▶ What is expected
Write out, from the entries below, exactly the lines that run between the lines holding "With rev-vdW-DF2, we" and "Calculations on Fe6CoMn", inclusive, and stop there.
[Start of Attachment]
First-principles data

With DFT (PBEsol), we obtain for In3GaPSb2As (Pmm2) (-2% uniaxial strain along [001]) a strain energy of 1.770 meV atom⁻¹ and a σ (uniaxial, tension positive) of -0.940 GPa.
Calculations on ReVNb2 (P2/m) (uniaxially strained by +2% along [010]) with r2SCAN+rVV10 yield an average DOS within approximately ±0.2 eV of the Fermi level of 0.758 states/eV per atom and an average v_F of 4.922 10⁵ m/s.
With DFT (PBEsol), we obtain for LiMnO2 (Fddd) (-1.5% biaxial strain in the (001) plane) a theoretical electronic band gap of 0.91 eV.
Calculations on tausonite (TiSrO3) with DFT (PBE) (remark: doubtful) yield a directional harmonic mean hole mass ⟨1/m_h*⟩⁻¹ of 1.166 m₀.
As measured, unstrained AlF3 (R-3c) has a volume of 10.90 Å³/atom (diffraction). With PET-OMat-S (machine-learned potential), we obtain for alpha-AlF3 (R-3c) ((0001) plane strained biaxially by +3%) (remark: doubtful) a cell volume per atom of 12.2 Å³ per atom.
With MACE-MPA-0+D3(BJ) (machine-learned potential), we obtain for GaTlS2 (P3m1) a Hill-averaged shear modulus G_H of 16.50 GPa, a polycrystalline Young's modulus (Hill) of 41.37 GPa, a c11 of 67.15 GPa, a c12 of 21.62 GPa, a c13 of 3.60 GPa and a c33 of 62.84 GPa.
Calculations on Y2Ru2GeSi (Pmn21) (+0.5% uniaxial strain along [100]) with DFT (PBE) yield a length of lattice vector a of 4.386 Å, a cell length b of 7.029 Å, a cell parameter along the c axis of 7.191 Å, a mass density of 7.201 g/cm3, an average nearest-neighbor distance ⟨d_NN⟩ of 2.640 Å and a minimum distance from Ge to its nearest neighbors of 2.546 Å.
Calculations on ZrSi7C8 (Pm) with GFN1-xTB (tight binding) yield a cell volume per atom of 11.9 Å³ per atom.
With DFT-LDA, we obtain for InP ((001) biaxial strain, ε_∥ = +2%, ε_⊥ = 0) a lowest zone-center optical phonon frequency (negative if imaginary) of 290.1 cm-1.
With rev-vdW-DF2, we obtain for ordered W0.5Mo0.5Te2 (P-6m2) (remark: doubtful) a directional harmonic mean hole mass ⟨1/m_h*⟩⁻¹ of 1.285 m₀.
Calculations on VCaF5 (C2/c) with PBE+U yield a cell volume per atom of 15.2 Å³ per atom.
Calculations on L12 PtNi3 with SevenNet-l3i5 (machine-learned potential) yield an isotropic aggregate V_P of 4.981 km s⁻¹, a transverse acoustic velocity v_T in polycrystalline form of 2.458 km s⁻¹ and a Debye temperature (elastic) of 357.4 K.
Calculations on Fe6CoMn (R-3m) with MACE-MPA-0 (machine-learned potential) (remark: without LO-TO splitting) yield a top zone-centre optical mode of 247 cm-1.
Calculations on ordered W0.5Mo0.5SSe (Cm) (uniaxially strained by +2.4% along [001]) with DFT (PBE) yield an average electron effective mass of 0.64 m₀.
With DFT (PBE), we obtain for Cu2CdTiTe4 (I-42m) a directional harmonic mean hole mass ⟨1/m_h*⟩⁻¹ of 0.467 m₀.
With DFT (PBE), we obtain for NbScSr2O6 (Amm2) (remark: doubtful) a directional harmonic mean hole mass ⟨1/m_h*⟩⁻¹ of 1.492 m₀.
With HSE06 hybrid DFT, we obtain for Ti2HfO6 (C2) a theoretical electronic band gap of 5.50 eV.
Calculations on MgZn4O5 (Cm) (-1.2% biaxial strain in the (100) plane) with DFT-LDA (remark: doubtful: the differences between the cells may be largely numerical noise or rounding) yield an average electron effective mass of 0.19 m₀.
Calculations on SrGeMoO6 (P312) (-2.25% biaxial strain in the (11-20) plane) with DFT (PBE) yield an ε_zz (z normal to the (11-20) plane) of 2.006 %.
With PET-OMat-S (machine-learned potential), we obtain for NiPdZr2 (P4/mmm) (remark: without LO-TO splitting) a top zone-centre optical mode of 185 cm-1.
When unstrained SiC (6H, P63mc) is measured, the hole mass is 1 m_e. With DFT (PBE), we obtain for 2H-SiC ([1-100], [0001] shear strain component = +0.75%) a directional harmonic mean hole mass ⟨1/m_h*⟩⁻¹ of 0.709 m₀, a strain energy of 0.280 meV atom⁻¹ and a shearing stress (τ) of 1.137 GPa.
Calculations on KNbS3 (R3m) with r2SCAN meta-GGA yield an average electron effective mass of 0.43 m₀.
With r2SCAN meta-GGA, we obtain for NiTiGeSi (Pm) (remark: doubtful: it includes the strain energy of another functional's geometry) an E_f of -0.36 eV/atom.
Calculations on vacancy-ordered double perovskite WCs2Cl6 with PET-OMAD-S (machine-learned potential) yield an isotropic aggregate V_P of 2.254 km s⁻¹, a transverse acoustic velocity v_T in polycrystalline form of 1.306 km s⁻¹ and a Debye temperature (elastic) of 140.9 K.
With AM05, we obtain for As2Pb2O7 (Fd-3m) (remark: doubtful: it includes the strain energy of another functional's geometry) an E_f of -0.97 eV/atom.
As measured, InSb (F-43m) has a volume of 33.98 Å³/atom (diffraction). With r2SCAN meta-GGA, we obtain for InSb a cell volume per atom of 35.2 Å³ per atom.
Calculations on WTiO5 (I4mm) with DFT (PBE) yield a mass density of 4.176 g/cm3, an average nearest-neighbor distance ⟨d_NN⟩ of 1.856 Å, a length of lattice vector a of 5.169 Å, a cell parameter along the c axis of 9.279 Å and an average Ti-site bond length (5 nearest neighbors) of 1.901 Å.
With DFT (PBE), we obtain for SnZnNiCo (P4mm) ((001) biaxial strain, ε_∥ = +2.4%, ε_⊥ = 0) an average nearest-neighbor distance ⟨d_NN⟩ of 2.649 Å, a minimum distance from Zn to its nearest neighbors of 2.633 Å and a distance from zinc to the furthest atom in its first coordination sphere of 3.181 Å.
Calculations on TaW3Ag (Cm) (at 2.5 GPa) with SevenNet-l3i5 (machine-learned potential) yield a cell volume per atom of 16.7 Å³ per atom.
Calculations on Ga5P3AsSb (Cm) with PET-OMAD-S (machine-learned potential) yield a Hill-averaged shear modulus G_H of 36.45 GPa, a polycrystalline Young's modulus (Hill) of 92.63 GPa, a Poisson's ratio (Voigt–Reuss–Hill average) of 0.271, a Vickers hardness (empirical model) of 5.503 GPa, an isotropic aggregate V_P of 4.920 km s⁻¹ and a transverse acoustic velocity v_T in polycrystalline form of 2.759 km s⁻¹.
Calculations on ordered Sn0.75Ge0.25O2 (Immm) with DFT (PBEsol) yield an average electron effective mass of 0.18 m₀.
Calculations on La2ScTl9 (P-3m1) (on the lattice of La2ScIn9) with DFT (PBEsol) yield a theoretical electronic band gap of 0.00 eV.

Simulation summary

1. trigonal GeBiGa3Te7 (No. 156), +1.5% biaxial strain in the (0001) plane: rVV10 volume 30 Å³ per atom
2. WMoSe2Te2 (P3m1), +1.5% uniaxial strain along [11-20], other dimensions held: RPBE (remark: doubtful) mean electron mass 0.59 electron masses
3. tetragonal CuInGeS4 (No. 82), +1.2% biaxial strain in the (001) plane: CHGNet 0.3.0 (machine-learned potential) volume 23 Å³ per atom
4. hexagonal TiS2 (No. 194), -1.5% uniaxial strain along [0001]: DFT-LDA energy relative to the unstrained cell 0.513 meV/atom, uniaxial stress, positive in tension -0.466 GPa
5. monoclinic WGeSi (No. 8), +3% uniaxial strain along [010], other dimensions held: DFT-LDA (remark: doubtful) density of states within about 0.2 eV of the Fermi level 0.154 states/eV per atom
6. tetragonal Ba2SrSn3O9 (No. 123), +1.5% biaxial strain in the (001) plane: rigid-ion Morse (force field) volume 14 Å³ per atom
7. monoclinic W4S3Se2Te3 (No. 6), -1.5% biaxial strain in the (001) plane: optB88-vdW energy relative to the unstrained cell 6.751 meV/atom, mean in-plane stress, positive in tension -3.132 GPa
8. CuO (P42/mmc): GGA-PBEsol density of states within about 0.2 eV of the Fermi level 0.548 states/eV per atom, mean Fermi velocity 3.050 10⁵ m/s
9. tetragonal TiMoCoAl5 (No. 123): GGA-PBE bulk modulus 135 GPa
10. trigonal In2Ga3AlN6 (No. 156): PBE0@PBE calculated smallest direct gap 2.474 eV
11. Mo4Se5S3 (Cm): rev-vdW-DF2 (remark: doubtful) mean electron mass 0.62 electron masses
12. tetragonal Pb2HfZrO6 (No. 123): r²SCAN (remark: doubtful) hole mass (harmonic mean over directions) 0.506 m_e
13. rhombohedral ZrTi2Nb2N5 (No. 160), -1.2% uniaxial strain along [0001]: r²SCAN (remark: doubtful: the k-mesh, or the interpolation on it, may be too coarse) density of states within about 0.2 eV of the Fermi level 0.431 states/eV per atom
14. tetragonal NaAuB2Te4 (No. 97), on the lattice of NaAgB2Te4: PBE+D3(BJ) density of states within about 0.2 eV of the Fermi level 0.240 states/eV per atom
15. cubic NiCu (No. 221), at 12 GPa: WC (remark: doubtful) density of states within about 0.2 eV of the Fermi level 1.214 states/eV per atom, spin polarisation near the Fermi level -36.81 %
16. tetragonal BaSrHf2O6 (No. 123), at 4.5 GPa: r²SCAN (remark: doubtful) volume 14 Å³ per atom
17. trigonal MoReSe3Te (No. 156), at 6 GPa: rev-vdW-DF2 net moment 0.0 μB per atom
18. tetragonal SrRuO3 (No. 140), +1.5% biaxial strain in the (110) plane, other dimensions held: GGA-PBEsol density of states within about 0.2 eV of the Fermi level 0.511 states/eV per atom, spin polarisation near the Fermi level -20.75 %, largest spin moment on one atom 1.191 μB, energy relative to the unstrained cell 6.552 meV/atom, mean in-plane stress, positive in tension 6.143 GPa [measured: unstrained SrRuO3 (Pnma): ordered moment 1.4 μB (for Ru, neutron powder diffraction)]
19. BiSbTe3, 2D sheet: DFT-LDA lattice constant a 4.262 Å, mean distance to the nearest neighbour 3.023 Å, height between the outermost atoms 7.404 Å, shortest distance from Bi to its first shell of neighbours 3.019 Å, longest distance from Bi to its first shell of neighbours 3.203 Å
20. rhombohedral InB4P5 (No. 160): rev-vdW-DF2 calculated band gap 0.0 eV
21. zinc-blende ZnO, -3% uniaxial strain along [111]: GGA-PBEsol lattice constant a 4.542 Å, density 5.774 g/cm³, mean distance to the nearest neighbour 1.966 Å, shortest distance from Zn to its first shell of neighbours 1.966 Å, longest distance from Zn to its first shell of neighbours 1.968 Å, mean transverse strain 0.933 % [measured: unstrained ZnO (zinc blende, F-43m): a = 4.463 Å; unstrained ZnO (zincite, P63mc): density 5.68 g/cm³ (specific gravity)]
22. rhombohedral MgGa2P2 (No. 166), on the lattice of MgGa2As2: GGA-PBE lowest optical phonon at the zone centre (negative if imaginary) 78.45 cm⁻¹
23. orthorhombic SiCO4 (No. 65): PBE+D3(BJ) mean electron mass 0.54 electron masses
24. tetragonal TaMoCuAl5 (No. 123), -3% biaxial strain in the (001) plane: r²SCAN density of states within about 0.2 eV of the Fermi level 0.277 states/eV per atom, energy relative to the unstrained cell 32.93 meV/atom, mean in-plane stress, positive in tension -12.51 GPa
25. trigonal InAlN2 (No. 156), +1% biaxial strain in the (0001) plane: revPBE energy relative to the unstrained cell 2.322 meV/atom, mean in-plane stress, positive in tension 2.658 GPa
26. tetragonal Li2TiMoO6 (No. 123): GGA-PBE (remark: doubtful) density of states within about 0.2 eV of the Fermi level 0.064 states/eV per atom
27. hexagonal MnB2 (No. 191): GGA-PBE (remark: not the ground state) bulk modulus 264 GPa [measured: bulk modulus 169.9 GPa (powder, X-ray diffraction in a diamond anvil cell)]
28. orthorhombic Ta2W2C3N (No. 42), -4.5% biaxial strain in the (001) plane, other dimensions held: PET-MAD-S 1.6 (machine-learned potential) energy relative to the unstrained cell 106.2 meV/atom, mean in-plane stress, positive in tension -39.38 GPa
29. hexagonal MoSi2 (No. 191): LDA (VWN)+SOC density of states at the Fermi level 0.502 states/eV per atom
30. MnFe2Co4Ni5 (Pmmm), +3.6% uniaxial strain along [001]: GGA-PBEsol volume 11 Å³ per atom
31. tetragonal MoCSi (No. 107), +2% biaxial strain in the (001) plane: r²SCAN volume 13 Å³ per atom
32. CuPt-ordered InGaAs2: PET-MAD-S 1.6 (machine-learned potential) lowest optical phonon at the zone centre (negative if imaginary) 52.57 cm⁻¹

{"formula": "corundum-type In2O3", "sg": "R-3c", "case": "+0.75% uniaxial strain along [11-20]", "xc": "PET-OMat-S (machine-learned potential)", "energy relative to the unstrained cell [meV/atom]": 0.413, "uniaxial stress, positive in tension [GPa]": 1.333}
{"formula": "hafnium tungsten oxide HfWO5", "sg": "No. 107", "xc": "PBEsol", "remark": "doubtful: it includes the strain energy of another functional's geometry", "energy of formation [eV per atom]": -2.6}
{"formula": "Nb2CS2", "case": "2D sheet, +2% uniaxial strain along the shortest lattice vector", "xc": "r2SCAN", "density of states within about 0.2 eV of the Fermi level [states/eV per atom]": 0.283}
{"formula": "MgSnN2 (magnesium tin nitride)", "sg": "No. 156", "case": "under biaxial strain of +1.6% in the (11-20) plane", "xc": "PBE", "energy relative to the unstrained cell [meV/atom]": 4.653, "mean in-plane stress, positive in tension [GPa]": 3.339}
{"formula": "TaW2ReSe8", "sg": "Pmm2", "xc": "r²SCAN+rVV10", "density of states within about 0.4 eV of the Fermi level [states/eV per atom]": 0.319, "spin polarisation near the Fermi level [%]": 12.41}
{"formula": "PbFI", "case": "sheet, -1.5% biaxial strain in its plane", "xc": "vdW-DF-cx", "electron affinity [eV]": 4.1}
{"formula": "CoGe (cobalt monogermanide)", "sg": "No. 194", "xc": "PW91", "remark": "doubtful: it includes the strain energy of another functional's geometry", "energy of formation [eV per atom]": 0.2}
{"formula": "CdCs2SeSO6", "sg": "No. 160", "xc": "LAK", "mean electron mass [electron masses]": 0.66}
{"formula": "intermetallic NiAgIn3", "sg": "No. 156", "case": "under biaxial strain of +1% in the (10-10) plane", "xc": "PW91", "computed band gap [eV]": 0.0}
{"formula": "strontium vanadium iridium oxide Sr3V2IrO9", "sg": "No. 15", "xc": "PBE+U", "energy of formation [eV per atom]": -2.6}
{"formula": "SnSiO4", "sg": "No. 186", "case": "with the lattice vectors of GeSiO4", "xc": "PBE", "mean distance to the nearest neighbour [Å]": 1.582, "mean distance from the Sn site to its 4 nearest neighbours [Å]": 1.807}
{"formula": "lanthanum thorium tungsten boride LaThW2B8", "sg": "No. 38", "case": "(001) in-plane biaxial strain of +1.5%, no out-of-plane cell relaxation", "xc": "SevenNet-0 (machine-learned potential)", "energy relative to the unstrained cell [meV/atom]": 5.917, "mean in-plane stress, positive in tension [GPa]": 5.295}
{"formula": "Hf4Se3S5", "sg": "Cm", "case": "Cm order with 58% unlike pairs", "xc": "HSE06", "computed smallest direct gap [eV]": 1.394}
{"formula": "Ge2SSe", "case": "sheet", "xc": "PBEsol", "remark": "doubtful: it relaxed to a cell whose proportions differ from the given one's by over 8%", "electron affinity [eV]": 3.4}
{"formula": "Sc2CS", "sg": "No. 156", "xc": "r2SCAN", "remark": "doubtful", "hole mass (harmonic mean over directions) [m_e]": 1.457}
{"formula": "α-GeTe", "sg": "R3m", "case": "+2.25% biaxial strain in the (0001) plane, other dimensions held", "xc": "LDA", "computed smallest direct gap [eV]": 0.548}
{"formula": "NaLiClBr", "sg": "R3m", "case": "-0.75% uniaxial strain along [0001]", "xc": "MS2", "mean electron mass [electron masses]": 0.41}
{"formula": "intermetallic Ga2Ru", "sg": "No. 123", "xc": "SevenNet-l3i5 (machine-learned potential)", "bulk modulus [GPa]": 132}
{"formula": "aluminum indium nitride Al3InN4", "sg": "No. 38", "case": "Ima2-type ordering", "xc": "SevenNet-l3i5+D3(BJ) (machine-learned potential)", "energy relative to the P-43m order [meV/atom]": 27.41}
{"formula": "AlIn3N2Sb2", "sg": "No. 35", "case": "3 GPa", "xc": "r2SCAN", "longest distance from N to its first shell of neighbours [Å]": 1.843, "change in volume [%]": -3.894}
{"formula": "Ga3In4P6As", "sg": "No. 8", "case": "[010]–[100] shear strain: +3.38%", "xc": "PET-OMat-S (machine-learned potential)", "energy relative to the unstrained cell [meV/atom]": 3.970, "shear stress [GPa]": 1.555}
{"formula": "Cr2SO6", "sg": "No. 136", "xc": "PBE+U", "volume [Å³ per atom]": 9}
{"formula": "titanium tin sulfide TiSn2S6", "sg": "No. 164", "case": "3 GPa", "xc": "HSE06", "computed band gap [eV]": 1.0}
{"formula": "CdBeSSe", "sg": "P3m1", "xc": "PBE", "computed band gap [eV]": 1.0}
[End of Attachment]
▶ Written answer
With rev-vdW-DF2, we obtain for ordered W0.5Mo0.5Te2 (P-6m2) (remark: doubtful) a directional harmonic mean hole mass ⟨1/m_h*⟩⁻¹ of 1.285 m₀.
Calculations on VCaF5 (C2/c) with PBE+U yield a cell volume per atom of 15.2 Å³ per atom.
Calculations on L12 PtNi3 with SevenNet-l3i5 (machine-learned potential) yield an isotropic aggregate V_P of 4.981 km s⁻¹, a transverse acoustic velocity v_T in polycrystalline form of 2.458 km s⁻¹ and a Debye temperature (elastic) of 357.4 K.
Calculations on Fe6CoMn (R-3m) with MACE-MPA-0 (machine-learned potential) (remark: without LO-TO splitting) yield a top zone-centre optical mode of 247 cm-1.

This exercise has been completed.